The ability to recognise emotions is a longstanding goal of AI researchers. Accurate recognition enables things such as detecting tiredness at the wheel, anger which could lead to a crime being committed, or perhaps even signs of sadness/depression at suicide hotspots.

Nuances in how people speak and move their facial muscles to express moods have presented a challenge. Detailed in a paper (PDF) on Arxiv, researchers at the University of Science and Technology of China in Hefei have made some progress.

In the paper, the researchers wrote:

“Automatic emotion recognition (AER) is a challenging task due to the abstract concept and multiple expressions of emotion.

Inspired by this cognitive process in human beings, it’s natural to simultaneously utilize audio and visual information in AER … The whole pipeline can be completed in a neural network.”

Breaking down the process as much as I can, the system is made of two parts: one for visual, and one for audio.

For the video system, frames of faces run through a further two computational layers: a basic face detection algorithm, and three facial recognition networks that are ‘emotion-relevant’ optimised.

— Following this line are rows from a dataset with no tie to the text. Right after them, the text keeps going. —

Crystal & Symmetry & System & Method & Remark & Formation energy at the VBM for charge state +1 [eV] \\
\hline
Sr$_{3}$Ti$_{2}$O$_{7}$ & I4/mmm, No. 139 & point defect Nb$_{Ti}$, at the chemical potential limit most favorable to the defect & ML-r2SCAN with HSE06 band edges & further charges may be stable & -2.78 \\
Ga$_{4}$TiO$_{8}$ & C2/m, No. 12 & point defect N$_{O}$, at the chemical potential limit most favorable to the defect & ML-r2SCAN with HSE06 band edges & further charges may be stable & 1.60 \\
SrY2S4 & Pnma & Cl on S's site, in the growth that favours it most & ML-r2SCAN with HSE06 band edges & further charges may be stable & -2.06 \\
Sc$_{2}$GeTe & I$\bar{4}$2d, No. 122 & point defect Ge$_{Sc}$, at the chemical potential limit most favorable to the defect & ML-r2SCAN+rVV10 with HSE06 band edges & further charges may be stable & 1.53 \\
Cu2WS4 & I-42m & N on S's site, in the growth that favours it most & ML-r2SCAN+rVV10 with HSE06 band edges & further charges may be stable & 3.19 \\
SbGaP$_{2}$ & P$\bar{4}$m2, No. 115 & point defect H$_{i}$, at the chemical potential limit most favorable to the defect & ML-r2SCAN with HSE06 band edges & further charges may be stable & 1.34 \\
Li$_{2}$Te$_{2}$O$_{7}$ & P$\bar{1}$, No. 2 & point defect F$_{O}$, at the chemical potential limit most favorable to the defect & ML-r2SCAN with HSE06 band edges & further charges may be stable & -1.68 \\
NdScO$_{3}$ & C2/c, No. 15 & substitutional Co on the Nd site, in the growth regime where the defect forms most readily & ML-r2SCAN with HSE06 band edges & further charges may be stable & 0.62 \\
Sr9Cu2Zn4O14 & C2/m & La on Sr's site, in the growth that favours it most & ML-r2SCAN with HSE06 band edges & further charges may be stable & -1.61 \\
In7GaAs8 & F-43m & Si on Ga's site, in the growth that favours it most & ML-r2SCAN+rVV10 with HSE06 band edges & further charges may be stable & -0.15 \\
KNbReF$_{10}$ & C2/c, No. 15 & point defect Re$_{i}$, at the chemical potential limit most favorable to the defect & ML-r2SCAN with HSE06 band edges & further charges may be stable & 1.88 \\
MgInGaO4 & Cm & In vacancy, in the growth that favours it most & ML-r2SCAN with HSE06 band edges & further charges may be stable & 4.76 \\
GaAl$_{2}$N$_{3}$ & Cc, No. 9 & point defect C$_{N}$, at the chemical potential limit most favorable to the defect & ML-r2SCAN with HSE06 band edges & further charges may be stable & 2.50 \\
In4AsP3 & Amm2 & N on P's site, in the growth that favours it most & ML-r2SCAN+rVV10 with HSE06 band edges & further charges may be stable & 2.18 \\
Mg$_{6}$SeS$_{5}$ & C2/m, No. 12 & point defect Co$_{S}$, at the chemical potential limit most favorable to the defect & ML-r2SCAN with HSE06 band edges & further charges may be stable & 0.42 \\
AgCuCdGeSe$_{4}$ & I$\bar{4}$, No. 82 & point defect Mg$_{Cu}$, at the chemical potential limit most favorable to the defect & ML-r2SCAN+rVV10 with HSE06 band edges & further charges may be stable & -0.08 \\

As for the audio system, algorithms which process sound are input with speech spectrograms to help the AI model focus on areas most relevant to emotion.

Things such as measurable characteristics are extracted from the four facial recognition algorithms from the video system and matched with speech from the audio counterpart to capture associations between them for a final emotion prediction.

A database known as AFEW8.0 contains film and television shows that were used for a subchallenge of EmotiW2018. The AI was fed with 653 video and corresponding audio clips from the database.

In the challenge, the researchers AI performed admirably – it correctly determined the emotions ‘angry,’ ‘disgust,’ ‘fear,’ ‘happy,’ ‘neutral,’ ‘sad,’ and ‘surprise’ about 62.48 percent of the time.

Overall, the AI performed better on emotions like ‘angry,’ ‘happy,’ and ‘neutral,’ which have obvious characteristics. Those which are more nuanced – like ‘disgust’ and ‘surprise’ – it struggled more with.